Report each line of the listing below that holds "does".

» **The input**
● ● ● ●

Calculated properties

HSE06 predicts that Cu₂AlBSe₄ (I4̄) has a computed smallest direct gap of 2.648 eV and a hole mass (harmonic mean over directions) of 0.488 m_e. r2SCANh predicts that cubic double perovskite strontium aluminum tantalate ((110) in-plane biaxial strain of +3%) has a computed smallest direct gap of 4.717 eV. r2SCAN+D3(BJ) gives the scandium zinc gallium oxide ScZn₃GaO₆ (R3m) a computed smallest direct gap of 2.167 eV. LDA predicts that Ag₂B₂SeTe₃ (C2) (+3% biaxial (001) strain at constant perpendicular cell length) has a computed smallest direct gap of 0.991 eV. rVV10 gives ordered Ga₀.₈₇₅Al₀.₁₂₅S (P3m1) (+0.5% uniaxial strain parallel to [112̄0]) a computed smallest direct gap of 1.165 eV. HSE06 gives KLaSTe (R3m) a computed smallest direct gap of 2.943 eV. PBEsol gives the magnesium potassium indium sulfide Mg₂KInS₄ (I4̄2m) (constrained to the Mg₂AgInS₄ lattice) a computed smallest direct gap of 2.743 eV. DD-r2SCANH predicts that PbMg₃SeTe₃ (Pmm2) has a computed smallest direct gap of 2.953 eV. SCAN+rVV10 predicts that Ba2ScAgO4 (P4/mmm) has a computed smallest direct gap of 2.405 eV. HSE06 gives Li2O (Fm-3m) (-1.5% biaxial strain in the (110) plane) a computed smallest direct gap of 7.279 eV. r²SCAN gives LuIn2AuO6 (P-1) a computed smallest direct gap of 2.116 eV. LDA gives CsRbSe2 (Pmc21) a computed smallest direct gap of 1.148 eV. HSE06 gives CdSn2Se2Te (P3m1) (+3% biaxial strain in the (0001) plane, other dimensions held) a computed smallest direct gap of 0.518 eV, an energy relative to the unstrained cell of 14.27 meV/atom and a mean in-plane stress, positive in tension of 2.603 GPa. AM05 predicts that the cadmium mercury zinc telluride Cd₃HgZn₂Te₆ (P3m1) (pressure: 1 GPa) has a computed smallest direct gap of 0.279 eV. r2SCAN0 predicts that the magnesium zinc nitride Mg₂ZnN₂ (I4/mmm) has a computed smallest direct gap of 2.379 eV. LAK gives the magnesium beryllium lead phosphide MgBePb₂P₄ (I4̄) a computed smallest direct gap of 0.727 eV. TASK predicts that Ge (P43212) (+1.12% shear strain between [110] and [001]) has a computed smallest direct gap of 1.052 eV. LDA predicts that ZrSSe (P3m1) has a computed smallest direct gap of 1.107 eV. AM05 gives CdBiO₂I (I4mm) a computed smallest direct gap of 1.815 eV. Experiment gives CdBiO2I (alloy, I4/mmm) a band gap of 2.52 eV (nanostructure, optical absorption edge). r2SCAN+D4 gives BeZn4S4Se (R3m) a computed smallest direct gap of 2.430 eV. PBEsol gives Cs₃TeF (Pm3̄m) a computed smallest direct gap of 2.223 eV. LDA gives NaBO2 (Cc) a computed smallest direct gap of 4.110 eV. HSE06 predicts that the strontium copper arsenide SrCuAs (P6₃/mmc) has a computed smallest direct gap of 0.929 eV. GW (G₀W₀@HSE06) predicts that the vanadium molybdenum oxide V₂MoO₈ (Cmm2) (-0.75% uniaxial strain parallel to [010]) has a computed smallest direct gap of 3.101 eV.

| compound | theory | atomic volume [A^3/atom] |
|---|---|---|
| vacancy-ordered double perovskite cesium titanium(IV) bromide | DFT (PBE) | 38 |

Computed values

We ran r2SCAN+rVV10 on Na₂Ti₂Sb₂O (No. 139) and found that its largest local moment is 0.52 Bohr magnetons, its μ0M is 0.00 T, its magnitude of the spin polarization at the Fermi level is 0.00 % and its min(E_non-FM) − EFM is -24 meV per magnetic atom.

When BaSn₂Cl₆ (No. 14) is calculated with HSE06+D3, the theoretical minimum direct energy gap is 4.44 eV, the theoretical fundamental gap including spin–orbit effects is 4.31 eV, the density is 3.98 g cm⁻³ and the E_compound − E_competing phases is -5 meV/atom.

We ran r2SCAN, without spin-orbit coupling, over all directions on CuAuGa2O4 (P-6m2) and found that its electron effective mass is 0.47 m₀.

We ran r2SCAN on ErBiO₃ (No. 73) (spin-paired calculation) and found that its formation energy is -2.55 eV atom⁻¹.

We ran r2SCAN on LaScCu₄ (No. 191) and found that its atomic volume is 18.0 A^3/atom.

We ran r2SCAN on Y₄C (No. 164) and found that its density is 4.40 g cm⁻³, its E_compound − E_competing phases is 86 meV/atom, its cohesive energy per atom is 4.98 eV atom⁻¹ and its N(EF) is 0.67 per eV per atom.

We ran r2SCAN+rVV10 on ZrBi (No. 225) and found that its bulk modulus is 89 GPa.

We ran r2SCAN+rVV10 on Ba₂SnTe₃ (No. 62) and found that its density is 4.83 g cm⁻³, its E_compound − E_competing phases is 197 meV/atom and its cohesive energy per atom is 3.88 eV atom⁻¹.

When a (110)-oriented surface of zincblende InAs is calculated with RPBE (remark: on (110), C next to In, O to As and In), the dissociative adsorption barrier of gas-phase CO₂ (RPBE) is 2.435 eV.

When CuCd₂GaSe₂S₂ (No. 8) is calculated with r2SCAN+rVV10, the magnetization M is 0.00 μ_B/atom.

We ran r2SCAN on Ruddlesden-Popper Sr₃Fe₂O₇ and found that its elongation of the Wulff shape is 1, its Wulff shape flatness is 1.59, its percentage of total facet area from the dominant form in the equilibrium morphology is 44 %, its Wulff-averaged surface energy is 0.93 J/m², its energy of formation for a particle 5 nanometres in size is -2.329 eV atom⁻¹ and its degree of sphericity of the equilibrium crystal habit is 0.85.

When Cu2AlBO4 (I-4) is calculated with an optimally tuned hybrid (PBE-based), the tuned short-range exact-exchange admixture is 34.0 % and the quadratic spread of the Wannier function used to tune the functional is 1.13 Å².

Simulation summary

MACE-MPA-0 (machine-learned potential) gives barium bismuth sulfide (Ba₆Bi₃S₂) (space group I4/mmm, tetragonal) a V/N of 46.0 Å³ per atom. HISS predicts that C10H10Cl4N2Pt (space group C2/m) has an electron band mass of 2.30 m0. r²SCAN gives the Nb-Fe-Al compound NbFe₂Al (space group P4/mmm, tetragonal) an E_form of -0.08 eV/atom. HSE06 predicts that MoRhNi2 (space group P4/mmm) has a density of states within about 0.2 eV of the Fermi energy of 0.464 states/eV per atom, a spin polarisation near the Fermi level of 65.87 % and a maximum spin magnetic moment on a single atom of 0.822 μ_B. HSE06+D3(BJ) predicts that C₂₀H₂₈F₂O₄ (space group P2₁/c, monoclinic) has an E_form of -0.33 eV/atom. r²SCAN predicts that cadmium iron oxide (CdFe₂O₄) (space group Imma, orthorhombic) has a V/N of 11.6 Å³ per atom. AM05 gives the Li-Pd-Al compound Li₂PdAl (space group F-43m, cubic) a density of states within about 0.2 eV of the Fermi energy of 0.365 states/eV per atom, a ⟨vF⟩ of 8.591 10⁵ m/s, a G_VRH of 33.41 GPa, a VRH Young's modulus of 87.07 GPa, an elastic stiffness c11 of 95.19 GPa and an elastic stiffness c12 of 62.91 GPa. HSE06 gives AgBC₄N₄ (space group P-43m, cubic) (+0.8% strain applied along the [001] axis) a calculated band-gap energy of 6.06 eV. r²SCAN+rVV10 gives C4H8N10O8 (space group P-1) (at 4.5 GPa) (remark: doubtful) an electron band mass of 3.88 m0. PBEsol predicts that the La-Ag-Sn compound La₅Ag₂Sn (space group I4/mcm, tetragonal) has an incompressibility of 45 GPa. r²SCAN gives CrRh3 (space group Pm-3m) a length of lattice vector a of 3.790 Å, a density of 11.00 g/cm³, a mean nearest-neighbour distance of 2.680 Å, a min. Cr–1NN distance of 2.680 Å and a d_max from Cr to its first coordination shell of 2.680 Å. TM predicts that GeSi₂C₂ (space group R3m, rhombohedral) (remark: doubtful: it includes the strain energy of another functional's geometry) has an E_form of 0.10 eV/atom.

Simulation summary

DFT-HSE06 run on ordered K₀.₈Na₀.₂At [No. 166], (112̄0)-oriented surface, 10.0 Å slab finished: calculated smallest direct gap = 3.607 eV
DFT-r2SCAN run on cubic MoBaO₃, K substitutional on Ba, on 1 of 8 sublattice sites finished: lattice constant a = 4.024 Å, mean distance from the doped site to its 12 nearest neighbours = 2.849 Å, change in volume per atom = -0.983 %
r2SCAN + spin-orbit coupling gives InSe3 in P1 a spin splitting of the valence band of 59 meV and a spin splitting of the conduction band of 60 meV.

r2SCAN + spin-orbit coupling predicts that C18H32Cl2N2O4 in P-1 has a spin splitting of the valence band of 0.00 meV, a valence-band spin-splitting coefficient α of 0.00 eV Å, a spin splitting of the conduction band of 0.00 meV and a conduction-band spin-splitting coefficient α of 0.00 eV Å.

r2SCAN + spin-orbit coupling predicts that CaCu2SiSe4 in I-42m has a spin splitting of the valence band of 0.00 meV and a spin splitting of the conduction band of 0.00 meV.

r2SCAN + spin-orbit coupling gives KBi3O4Cl2 in Cmcm a spin splitting of the valence band of 0.00 meV, a valence-band spin-splitting coefficient α of 0.00 eV Å, a spin splitting of the conduction band of 0.00 meV and a conduction-band spin-splitting coefficient α of 0.00 eV Å.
Q: What does PBEsol give for Au₂ZnSiSe₄ (space group Pmn2₁, No. 31) (uniaxially strained by -2% along [001])?
A: The calculated Eg is 0.69 eV.

Task: estimate the HSE06 result for SrRhO₆I (space group P312, No. 149) (remark: doubtful: two programs disagree under PBEsol).
Answer: calculated Eg 3.66 eV

Task: estimate the PBEsol result for SrPbTeO₆ (space group P312, No. 149) (in the unit cell of SrSnTeO₆).
Answer: bulk modulus B 108 GPa

Q: What does PBEsol give for Ir₂CoPdSi₂ (space group P3m1, No. 156) ((0001) in-plane biaxial strain of -1%)?
A: The net magnetic moment μ is 0.12 μB per atom.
Calculated properties

crystal & symmetry & system & method & result \\
\hline
BaMg5Au2 & Immm & - & DFT (LDA) & DOS near EF (about ±0.4 eV) 0.549 states/eV per atom \\
tetragonal Cu5Al4 & I4/mmm & - & DFT-PBEsol & DOS near EF (about ±0.4 eV) 0.313 states/eV per atom \\
rhombohedral IrPt3Sb8 & R-3 & - & r2SCAN+SOC & DOS near EF (about ±0.4 eV) 0.366 states/eV per atom \\
Fe5Co3Pt8 & Pm & - & SOGGA11 & DOS near EF (about ±0.4 eV) 0.961 states/eV per atom; spin polarisation of the electronic states near the Fermi level -42.35 %; largest single-site spin moment (m_max) 2.940 μ_B \\
tetragonal La2Ni4AgP3 & P-4m2 & - & DFT-r2SCAN & DOS near EF (about ±0.4 eV) 0.543 states/eV per atom \\
monoclinic Zr2Cu2Ga3 & P2_1/m & neutral gallium monovacancy (V_Ga) (3-fold site), 28-atom supercell & optB88-vdW & DOS near EF (about ±0.4 eV) 0.510 states/eV per atom \\
RuRhAl12 & Amm2 & neutral N interstitial, 28-atom cell & DFT-HSE06 & DOS near EF (about ±0.4 eV) 0.222 states/eV per atom \\
YHf5In8 & Cmmm & close pair & DFT-PBEsol & DOS near EF (about ±0.4 eV) 0.652 states/eV per atom \\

Calculated properties

At the DFT-r2SCAN level, monoclinic Hf5U3C8 (space group C2/m) shows an E_f of -0.74 eV/atom.
At the DFT-r2SCAN level, triclinic Ti16PtMg15O48 (space group P1) shows an E_f of -3.13 eV/atom.
At the DFT-r2SCAN level, cubic Cu3Pt6Ti7N3 (space group Pm-3m) shows an E_f of -1.05 eV/atom.
At the DFT-r2SCAN level, monoclinic IrNiAs2Se2 (space group Pc) shows an E_f of -0.45 eV/atom.
According to DFT-r2SCAN, rhombohedral AlAuO2 (space group R-3m) has an E_f of -2.08 eV/atom.
At the DFT-r2SCAN level, tetragonal GaPt2O6 (space group P42/mnm) shows an E_f of -1.00 eV/atom.
At the r²SCAN+rVV10 level, hexagonal MgS (space group P63/mmc) shows an E_f of -1.68 eV/atom. Experimentally, MgS (niningerite, Fm-3m) has a formation enthalpy of -348 kJ/mol (298.15 K).
According to DFT-r2SCAN, Sr6Cr2Ge3WO18 (space group P-3m1) has an E_f of -2.66 eV/atom.
According to DFT-r2SCAN, KLiCuPO4 (space group P32) has an E_f of -2.05 eV/atom.
According to r²SCAN+rVV10, rhombohedral Ta2SnPbS4 (space group R3m) has an E_f of -0.92 eV/atom.
At the DFT-r2SCAN level, Mn2C (space group P-31m) shows an E_f of -0.04 eV/atom.
At the DFT-r2SCAN level, monoclinic In2ZnGeN4 (space group Pc) shows an E_f of -0.20 eV/atom.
Calculations on RhAg6 (I4/mmm) with PBEsol yield a mass per unit volume of 11.02 g/cc, an average nearest-neighbour interatomic distance of 2.800 Å, a lattice constant a of 2.808 Å, a lattice constant c of 28.67 Å and a Rh-site bond length averaged over the 12 nearest neighbours of 2.796 Å.
With rev-vdW-DF2, we obtain for Ti2N2BrI (Pmm2) a mass per unit volume of 4.672 g/cc, an average nearest-neighbour interatomic distance of 2.245 Å, a lattice constant a of 3.434 Å, a b of 3.952 Å, a lattice constant c of 8.659 Å and a Ti-site bond length averaged over the 4 nearest neighbours of 2.012 Å.
With HSE06+D3, we obtain for C2H5NO2 (P1) (P = 4 GPa) a mass per unit volume of 1.836 g/cc, an average nearest-neighbour interatomic distance of 1.116 Å and a smallest separation between any hydrogen atom and another atom of 1.025 Å.
Calculations on Ni2Cu (P2/m) with PBEsol yield a mass per unit volume of 9.397 g/cc, an average nearest-neighbour interatomic distance of 2.446 Å, a lattice constant a of 4.288 Å, a b of 2.465 Å, a lattice constant c of 6.050 Å and a conventional unit cell angle β of 90.23 degrees.
With r2SCAN+D3(BJ), we obtain for C3Se8 (P-1) a mass per unit volume of 4.255 g/cc, an average nearest-neighbour interatomic distance of 1.905 Å, a lattice constant a of 4.490 Å, a b of 9.670 Å, a lattice constant c of 12.39 Å and a Se-site bond distance averaged over the first neighbor shell of 2.101 Å.
Calculations on MnFeIr2Co2In2 (P-4m2) with r2SCAN yield a mass per unit volume of 11.99 g/cc, an average nearest-neighbour interatomic distance of 2.655 Å, a lattice constant a of 4.353 Å, a lattice constant c of 6.158 Å and an In-site bond length averaged over the 8 nearest neighbours of 2.666 Å.
With HSE06, we obtain for SrMn2Te3 (P-3m1) (remark: not the ground state) a mass per unit volume of 5.515 g/cc, an average nearest-neighbour interatomic distance of 3.021 Å, a lattice constant a of 4.342 Å, a lattice constant c of 10.70 Å and a Mn-site bond length averaged over the 6 nearest neighbours of 2.983 Å.
Calculations on Nb4Pt2In5 (P2/m) with r2SCAN yield a mass per unit volume of 10.55 g/cc, an average nearest-neighbour interatomic distance of 2.810 Å, a lattice constant a of 7.471 Å, a b of 2.943 Å, a lattice constant c of 9.573 Å and a conventional unit cell angle β of 93.38 degrees.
Simulation summary

rutile GeO2 (P42/mnm), +1% biaxial strain in the (110) plane by TASK -> theoretical min. direct gap 2.855 eV [measured: unstrained GeO2 (rutile, P42/mnm): band gap = 4.6 eV (single crystal, spectroscopic ellipsometry)]
rhombohedral CsYSeTe (R3m) by rSCAN -> theoretical min. direct gap 2.169 eV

Simulation summary

1. Y2AsO2 [I4/mmm]: r2SCAN cell volume per atom 18 Å^3/atom
2. Mg4SSe3 [Pm-3m]: DD-r²SCANH calculated band gap 3.4 eV
3. ZnPdRhLi [F-43m]: WC (remark: without LO-TO splitting) highest-frequency Γ mode without LO–TO splitting 448 cm⁻¹
4. LaPtInGa2 [F222]: r2SCAN unit-cell edge length a 6.134 angstrom, b 6.142 angstrom, lattice constant c 11.08 angstrom, volumetric mass density 9.359 g/cm³, mean nearest-neighbor separation 2.717 angstrom, average distance between Pt and its 4 nearest neighbours 2.655 angstrom
5. Ir5V [Cmmm]: WC electronic DOS in a window of about ±0.2 eV centered on the Fermi energy 0.659 states/eV per atom
6. FrRb2H3 [P-3m1]: r2SCAN largest normal-mode wavenumber at the simulation cell's Brillouin-zone center 730.7 cm⁻¹
7. In3BP4 [R3m], lattice parameters set to Ga3BP4 values: HISS (remark: doubtful) calculated band gap 0.8 eV
8. NbTaV [Imma]: PBEsol cell volume per atom 17 Å^3/atom
9. Zn2HfO4 [Cmmm]: PBE0 Debye temperature (elastic) 421.9 K
10. NbTaCN [P-3m1]: HSE06 C33 726.9 GPa, C44 210.4 GPa, Poisson's ratio (Voigt–Reuss–Hill average) 0.229, longitudinal sound velocity v_l (polycrystalline) 7.367 km s⁻¹, S-wave velocity of the polycrystalline material 4.370 km s⁻¹, Debye temperature (elastic) 644.9 K
11. Mn2B2Si [Cmmm], biaxially strained by -2.4% in the (001) plane: r2SCAN electronic DOS in a window of about ±0.2 eV centered on the Fermi energy 0.403 states/eV per atom, strain energy 21.66 meV/atom, average in-plane normal stress (+ tensile, − compressive) -17.55 GPa
12. TiHgCu2Te4 [I-42m]: PBEsol ΔE_f -0.2 eV per atom
13. epsilon-iron, biaxially strained by -0.75% in the (11-20) plane: r2SCAN unit-cell edge length a 2.423 angstrom, lattice constant c 3.816 angstrom, volumetric mass density 9.498 g/cm³, mean nearest-neighbor separation 2.367 angstrom, shortest Fe nearest-neighbour distance 2.367 angstrom, longest Fe–neighbour distance in the first coordination sphere 2.446 angstrom [lab value: unstrained Fe (cubic): density 7.86 g/cm³ (293 K)]
14. In3AlAsSb3 [Cm]: HSE06 m_e* 0.04 m0
15. zinc hexafluorotitanate (ZnTiF6) [Fm-3m]: PBEsol+U Poisson's ratio (Voigt–Reuss–Hill average) 0.340, longitudinal sound velocity v_l (polycrystalline) 6.929 km s⁻¹, S-wave velocity of the polycrystalline material 3.409 km s⁻¹, Debye temperature (elastic) 466.3 K
16. Ga2CuAuO4 [P-6m2], at a pressure of 8 GPa: HSE06 calculated smallest direct gap 2.748 eV
17. YTiIrZn [F-43m]: PBEsol (remark: doubtful: the cell is unstable against strain in DFT) C11 177.8 GPa, C12 108.8 GPa, C44 -96.49 GPa
18. BeTe [F-43m], +1.12% shear strain between [110] and [001]: r²SCAN0 calculated smallest direct gap 5.285 eV [lab value: unstrained BeTe (F-43m): smallest direct gap 4.1 eV (298 K)]
19. AuPd [R-3m]: PBEsol (remark: doubtful: two programs disagree under PBEsol) cell volume per atom 16 Å^3/atom
20. GaHgSTe [P-3m1]: rVV10 cell volume per atom 27 Å^3/atom
21. Li2CsSb [R-3m]: PBEsol (remark: without LO-TO splitting) highest-frequency Γ mode without LO–TO splitting 386 cm⁻¹
22. scheelite-type PbWO4 [I41/a], started as I41/a: PBEsol lowest zone-centre optic mode frequency (negative when imaginary) 53.02 cm⁻¹, mean electronic dielectric constant ε_∞ 5.050, long-wavelength refractive index n_∞ averaged over polarisation directions 2.247, birefringence n_∥ − n_⊥ relative to the optic axis -0.071 [lab value: electronic permittivity 4.3 (single crystal, in the basal plane, 293 K, infrared reflectivity oscillator fit), refractive index 2.269 (stolzite, at 589 nm), size of the birefringence 0.08 (stolzite, at 589 nm)]
23. CdMgSi2Sb4 [I-4]: LDA ΔE_f 0.0 eV per atom
24. Ga5InNPSb4 [Pmm2]: PBEsol (remark: doubtful: the cell and its end members may not have kept one structure) ΔH_mix relative to In6NPSb4 (Pmm2) and Ga6NPSb4 (Pmm2) -30.51 meV/atom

● ● ● ●

» **The completed task**
Q: What does PBEsol give for Au₂ZnSiSe₄ (space group Pmn2₁, No. 31) (uniaxially strained by -2% along [001])?
Q: What does PBEsol give for Ir₂CoPdSi₂ (space group P3m1, No. 156) ((0001) in-plane biaxial strain of -1%)?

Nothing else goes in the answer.